Link Posted: 5/6/2003 8:57:09 AM EST
Basically it all depends on the court.
Link Posted: 5/6/2003 9:49:01 AM EST
My understanding is that a traffic warrant is analogous to a search warrant in that all information entered must be accurate or it is void. Say they enter an address and list it as a brown sided house instead of a red brick house. That voids the warrant. I understand that a traffic cite works the same. Like I said, I still have it beat because it is BS in the first place, just want some extra ammo.
Link Posted: 5/6/2003 11:48:37 AM EST
It really depends on the court... now it depends how much of the ticket was not properly filled out. Lets face it if someone wrote down the just the wrong year of the vehicle or left a minor slot blank Courts usually don't throw out the ticket. A phone call to the court under the old "what if " question may help you. You would be wise to first talk to the prosecutor to see if he wants to make your offense something with out points on your license; if not then bring up the missing entires on the tickets and argue that fact. Just tell the story as it happened and don't attack the officer...Judges don't like people being foolish in their courts
Link Posted: 5/6/2003 2:15:52 PM EST
Thats what citation corrections are for. I can give you a cite written in spanish and signed by my dog. as long as i fill out a cite correction before your court date it's good.

### Exercise requirements
Using the forum posts about traffic tickets, answer these questions.
1. In the post from 9:49:01 AM, what kind of house is wrongly listed as a brown sided house?
2. Who does the post from 11:48:37 AM say it would be wise to talk to first?
3. According to the post from 2:15:52 PM, by when does a cite correction have to be filled out?

### Dataset excerpt
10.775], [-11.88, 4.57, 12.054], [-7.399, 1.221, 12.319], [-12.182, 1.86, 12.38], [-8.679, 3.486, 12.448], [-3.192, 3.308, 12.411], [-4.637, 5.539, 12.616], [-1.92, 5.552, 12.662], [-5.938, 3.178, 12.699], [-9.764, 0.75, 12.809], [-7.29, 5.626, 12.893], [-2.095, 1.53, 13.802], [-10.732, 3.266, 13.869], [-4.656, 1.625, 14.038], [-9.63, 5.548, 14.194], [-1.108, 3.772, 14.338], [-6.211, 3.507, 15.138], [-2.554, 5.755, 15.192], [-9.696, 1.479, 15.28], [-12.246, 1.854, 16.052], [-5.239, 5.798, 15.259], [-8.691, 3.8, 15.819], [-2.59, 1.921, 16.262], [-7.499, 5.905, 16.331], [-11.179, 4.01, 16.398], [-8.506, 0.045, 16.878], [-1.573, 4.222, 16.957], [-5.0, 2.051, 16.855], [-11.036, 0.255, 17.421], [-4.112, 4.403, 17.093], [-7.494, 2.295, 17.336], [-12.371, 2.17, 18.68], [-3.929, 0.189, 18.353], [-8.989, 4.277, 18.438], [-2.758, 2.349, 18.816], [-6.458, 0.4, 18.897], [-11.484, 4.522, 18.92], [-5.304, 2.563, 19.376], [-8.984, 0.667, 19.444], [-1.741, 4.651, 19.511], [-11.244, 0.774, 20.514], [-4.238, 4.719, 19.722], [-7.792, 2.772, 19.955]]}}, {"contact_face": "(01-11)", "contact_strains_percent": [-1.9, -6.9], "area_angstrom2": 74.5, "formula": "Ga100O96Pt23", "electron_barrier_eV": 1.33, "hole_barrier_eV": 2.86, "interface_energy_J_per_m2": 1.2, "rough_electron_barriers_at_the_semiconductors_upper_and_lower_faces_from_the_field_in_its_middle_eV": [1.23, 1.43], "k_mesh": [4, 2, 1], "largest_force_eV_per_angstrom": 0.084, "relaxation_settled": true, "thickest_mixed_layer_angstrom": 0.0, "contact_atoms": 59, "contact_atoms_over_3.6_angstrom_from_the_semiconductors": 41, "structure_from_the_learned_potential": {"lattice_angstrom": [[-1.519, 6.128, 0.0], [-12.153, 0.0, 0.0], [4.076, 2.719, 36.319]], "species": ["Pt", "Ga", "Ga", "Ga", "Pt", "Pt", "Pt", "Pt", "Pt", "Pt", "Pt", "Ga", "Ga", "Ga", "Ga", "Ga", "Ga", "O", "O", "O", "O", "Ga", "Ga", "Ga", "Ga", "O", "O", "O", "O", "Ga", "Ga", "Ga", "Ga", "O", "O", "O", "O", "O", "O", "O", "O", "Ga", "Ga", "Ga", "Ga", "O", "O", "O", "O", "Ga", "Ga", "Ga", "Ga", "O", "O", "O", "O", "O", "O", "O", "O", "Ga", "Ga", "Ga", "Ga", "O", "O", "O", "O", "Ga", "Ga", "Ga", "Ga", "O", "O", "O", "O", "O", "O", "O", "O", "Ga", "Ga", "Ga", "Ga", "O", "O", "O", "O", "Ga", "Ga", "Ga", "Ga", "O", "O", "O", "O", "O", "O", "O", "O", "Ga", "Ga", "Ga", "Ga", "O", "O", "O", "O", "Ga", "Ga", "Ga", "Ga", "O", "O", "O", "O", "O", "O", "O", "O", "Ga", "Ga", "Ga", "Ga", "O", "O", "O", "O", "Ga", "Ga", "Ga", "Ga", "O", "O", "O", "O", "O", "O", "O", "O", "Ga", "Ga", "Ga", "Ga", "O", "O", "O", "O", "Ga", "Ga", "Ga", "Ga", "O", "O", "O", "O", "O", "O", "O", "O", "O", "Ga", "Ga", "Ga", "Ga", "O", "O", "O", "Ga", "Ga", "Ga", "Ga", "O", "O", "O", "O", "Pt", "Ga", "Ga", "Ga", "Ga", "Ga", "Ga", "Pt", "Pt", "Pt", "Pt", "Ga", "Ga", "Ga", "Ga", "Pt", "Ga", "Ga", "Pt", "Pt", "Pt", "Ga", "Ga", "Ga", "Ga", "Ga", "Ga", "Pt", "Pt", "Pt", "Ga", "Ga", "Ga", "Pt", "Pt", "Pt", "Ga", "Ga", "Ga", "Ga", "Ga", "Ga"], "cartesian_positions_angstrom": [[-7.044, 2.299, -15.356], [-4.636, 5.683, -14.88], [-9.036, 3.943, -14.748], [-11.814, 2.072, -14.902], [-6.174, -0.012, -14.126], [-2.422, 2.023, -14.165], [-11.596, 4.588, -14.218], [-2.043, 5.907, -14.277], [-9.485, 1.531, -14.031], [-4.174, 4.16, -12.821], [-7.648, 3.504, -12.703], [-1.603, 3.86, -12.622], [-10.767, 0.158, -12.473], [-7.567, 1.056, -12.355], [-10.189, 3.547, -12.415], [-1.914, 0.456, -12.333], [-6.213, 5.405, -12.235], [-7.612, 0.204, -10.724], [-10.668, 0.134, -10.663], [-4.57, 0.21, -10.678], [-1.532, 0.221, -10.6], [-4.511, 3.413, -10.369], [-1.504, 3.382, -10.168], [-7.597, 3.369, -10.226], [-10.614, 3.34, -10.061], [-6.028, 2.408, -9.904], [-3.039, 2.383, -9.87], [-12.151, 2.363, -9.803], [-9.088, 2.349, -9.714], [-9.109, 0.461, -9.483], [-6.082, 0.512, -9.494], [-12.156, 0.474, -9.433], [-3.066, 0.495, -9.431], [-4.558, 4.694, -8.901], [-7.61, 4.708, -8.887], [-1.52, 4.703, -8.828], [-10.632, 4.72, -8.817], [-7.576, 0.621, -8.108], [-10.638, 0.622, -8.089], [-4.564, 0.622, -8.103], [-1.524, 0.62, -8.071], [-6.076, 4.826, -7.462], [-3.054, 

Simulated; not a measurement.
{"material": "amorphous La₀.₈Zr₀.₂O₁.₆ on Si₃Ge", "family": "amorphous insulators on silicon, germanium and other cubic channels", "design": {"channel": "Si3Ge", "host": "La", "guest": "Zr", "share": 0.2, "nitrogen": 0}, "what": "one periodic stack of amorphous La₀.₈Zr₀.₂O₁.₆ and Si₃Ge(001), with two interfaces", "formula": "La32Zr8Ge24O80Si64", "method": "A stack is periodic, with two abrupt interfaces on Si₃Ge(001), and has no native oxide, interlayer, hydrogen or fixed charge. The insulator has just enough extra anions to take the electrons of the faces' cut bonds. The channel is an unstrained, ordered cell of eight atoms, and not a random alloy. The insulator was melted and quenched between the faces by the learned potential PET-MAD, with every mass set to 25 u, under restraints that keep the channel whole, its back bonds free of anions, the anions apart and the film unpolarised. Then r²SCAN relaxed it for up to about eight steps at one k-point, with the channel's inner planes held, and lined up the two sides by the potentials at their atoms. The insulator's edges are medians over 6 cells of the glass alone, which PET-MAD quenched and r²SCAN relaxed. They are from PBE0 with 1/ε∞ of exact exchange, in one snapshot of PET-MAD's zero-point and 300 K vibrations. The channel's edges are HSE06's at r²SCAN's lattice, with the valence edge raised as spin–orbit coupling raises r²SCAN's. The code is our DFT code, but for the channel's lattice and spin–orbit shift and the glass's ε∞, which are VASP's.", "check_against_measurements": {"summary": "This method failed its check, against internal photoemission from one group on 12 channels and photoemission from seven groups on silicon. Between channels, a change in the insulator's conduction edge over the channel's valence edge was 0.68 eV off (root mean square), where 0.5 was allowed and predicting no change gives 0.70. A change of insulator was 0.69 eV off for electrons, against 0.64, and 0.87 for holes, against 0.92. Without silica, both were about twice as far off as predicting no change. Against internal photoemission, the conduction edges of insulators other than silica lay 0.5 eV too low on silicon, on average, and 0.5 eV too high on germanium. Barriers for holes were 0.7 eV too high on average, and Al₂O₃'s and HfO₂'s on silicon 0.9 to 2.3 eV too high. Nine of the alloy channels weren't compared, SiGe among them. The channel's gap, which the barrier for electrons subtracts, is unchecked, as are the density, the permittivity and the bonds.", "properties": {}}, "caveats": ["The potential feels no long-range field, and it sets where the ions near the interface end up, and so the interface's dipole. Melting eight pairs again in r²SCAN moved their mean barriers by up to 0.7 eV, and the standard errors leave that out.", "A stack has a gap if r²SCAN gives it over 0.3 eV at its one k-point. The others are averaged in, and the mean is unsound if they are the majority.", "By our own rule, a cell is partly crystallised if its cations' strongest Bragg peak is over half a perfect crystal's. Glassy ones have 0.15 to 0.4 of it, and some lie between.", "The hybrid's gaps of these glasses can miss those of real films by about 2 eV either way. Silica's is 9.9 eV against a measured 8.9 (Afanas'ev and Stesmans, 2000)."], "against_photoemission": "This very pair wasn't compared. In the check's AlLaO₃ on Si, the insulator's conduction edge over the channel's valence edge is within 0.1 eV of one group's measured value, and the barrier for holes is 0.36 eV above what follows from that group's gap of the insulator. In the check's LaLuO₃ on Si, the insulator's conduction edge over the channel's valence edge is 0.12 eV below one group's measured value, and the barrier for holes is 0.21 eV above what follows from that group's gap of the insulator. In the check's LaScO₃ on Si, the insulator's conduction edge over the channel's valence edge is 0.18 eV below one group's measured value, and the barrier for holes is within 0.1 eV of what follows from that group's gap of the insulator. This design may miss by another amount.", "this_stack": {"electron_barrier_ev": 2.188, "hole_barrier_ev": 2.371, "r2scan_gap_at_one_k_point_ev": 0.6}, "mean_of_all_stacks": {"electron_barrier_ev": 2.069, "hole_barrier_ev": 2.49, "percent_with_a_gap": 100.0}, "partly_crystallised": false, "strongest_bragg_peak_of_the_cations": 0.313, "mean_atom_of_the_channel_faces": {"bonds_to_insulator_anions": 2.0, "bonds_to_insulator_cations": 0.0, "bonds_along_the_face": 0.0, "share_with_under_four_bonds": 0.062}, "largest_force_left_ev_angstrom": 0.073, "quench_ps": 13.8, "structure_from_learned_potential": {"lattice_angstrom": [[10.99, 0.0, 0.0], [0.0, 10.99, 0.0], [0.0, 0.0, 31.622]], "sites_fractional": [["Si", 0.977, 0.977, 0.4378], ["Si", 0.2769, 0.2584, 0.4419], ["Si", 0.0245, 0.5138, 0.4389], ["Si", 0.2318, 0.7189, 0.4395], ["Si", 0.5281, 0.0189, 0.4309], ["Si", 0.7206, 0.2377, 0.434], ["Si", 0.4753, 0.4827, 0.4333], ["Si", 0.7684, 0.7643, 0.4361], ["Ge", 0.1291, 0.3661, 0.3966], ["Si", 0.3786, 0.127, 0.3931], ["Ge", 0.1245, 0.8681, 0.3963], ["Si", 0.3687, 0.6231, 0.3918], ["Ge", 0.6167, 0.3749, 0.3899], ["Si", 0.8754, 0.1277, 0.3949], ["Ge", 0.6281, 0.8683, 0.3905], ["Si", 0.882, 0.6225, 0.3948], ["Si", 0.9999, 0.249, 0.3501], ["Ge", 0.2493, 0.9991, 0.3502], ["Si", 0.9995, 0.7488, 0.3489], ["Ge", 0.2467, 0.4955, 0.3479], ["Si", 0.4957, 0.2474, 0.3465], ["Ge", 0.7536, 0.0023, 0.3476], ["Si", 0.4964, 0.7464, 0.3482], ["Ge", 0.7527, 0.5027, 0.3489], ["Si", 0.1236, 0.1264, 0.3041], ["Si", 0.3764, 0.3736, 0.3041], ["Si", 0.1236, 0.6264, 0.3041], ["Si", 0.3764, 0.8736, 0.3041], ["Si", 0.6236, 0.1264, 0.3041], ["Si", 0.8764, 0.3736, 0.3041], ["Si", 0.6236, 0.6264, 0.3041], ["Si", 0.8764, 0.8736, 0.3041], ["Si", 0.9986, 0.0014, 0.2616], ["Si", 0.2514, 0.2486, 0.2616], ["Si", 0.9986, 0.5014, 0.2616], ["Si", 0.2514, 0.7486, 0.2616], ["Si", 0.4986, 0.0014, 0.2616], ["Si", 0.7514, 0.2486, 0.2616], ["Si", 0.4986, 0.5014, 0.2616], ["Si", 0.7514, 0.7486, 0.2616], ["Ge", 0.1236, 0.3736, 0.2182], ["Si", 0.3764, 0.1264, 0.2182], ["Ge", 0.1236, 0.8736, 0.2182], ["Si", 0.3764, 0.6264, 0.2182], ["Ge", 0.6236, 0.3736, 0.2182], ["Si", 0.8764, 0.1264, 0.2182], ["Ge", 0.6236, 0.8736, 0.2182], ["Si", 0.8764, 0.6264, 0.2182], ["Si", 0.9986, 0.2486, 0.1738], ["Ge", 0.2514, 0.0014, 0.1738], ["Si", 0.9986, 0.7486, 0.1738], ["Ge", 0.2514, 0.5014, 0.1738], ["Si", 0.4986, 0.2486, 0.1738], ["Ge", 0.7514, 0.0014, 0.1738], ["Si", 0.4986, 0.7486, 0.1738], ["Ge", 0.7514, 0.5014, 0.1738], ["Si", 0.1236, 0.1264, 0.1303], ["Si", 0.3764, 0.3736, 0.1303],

### Response for this exercise
1. A red brick house.
2. The prosecutor.
3. Before the court date.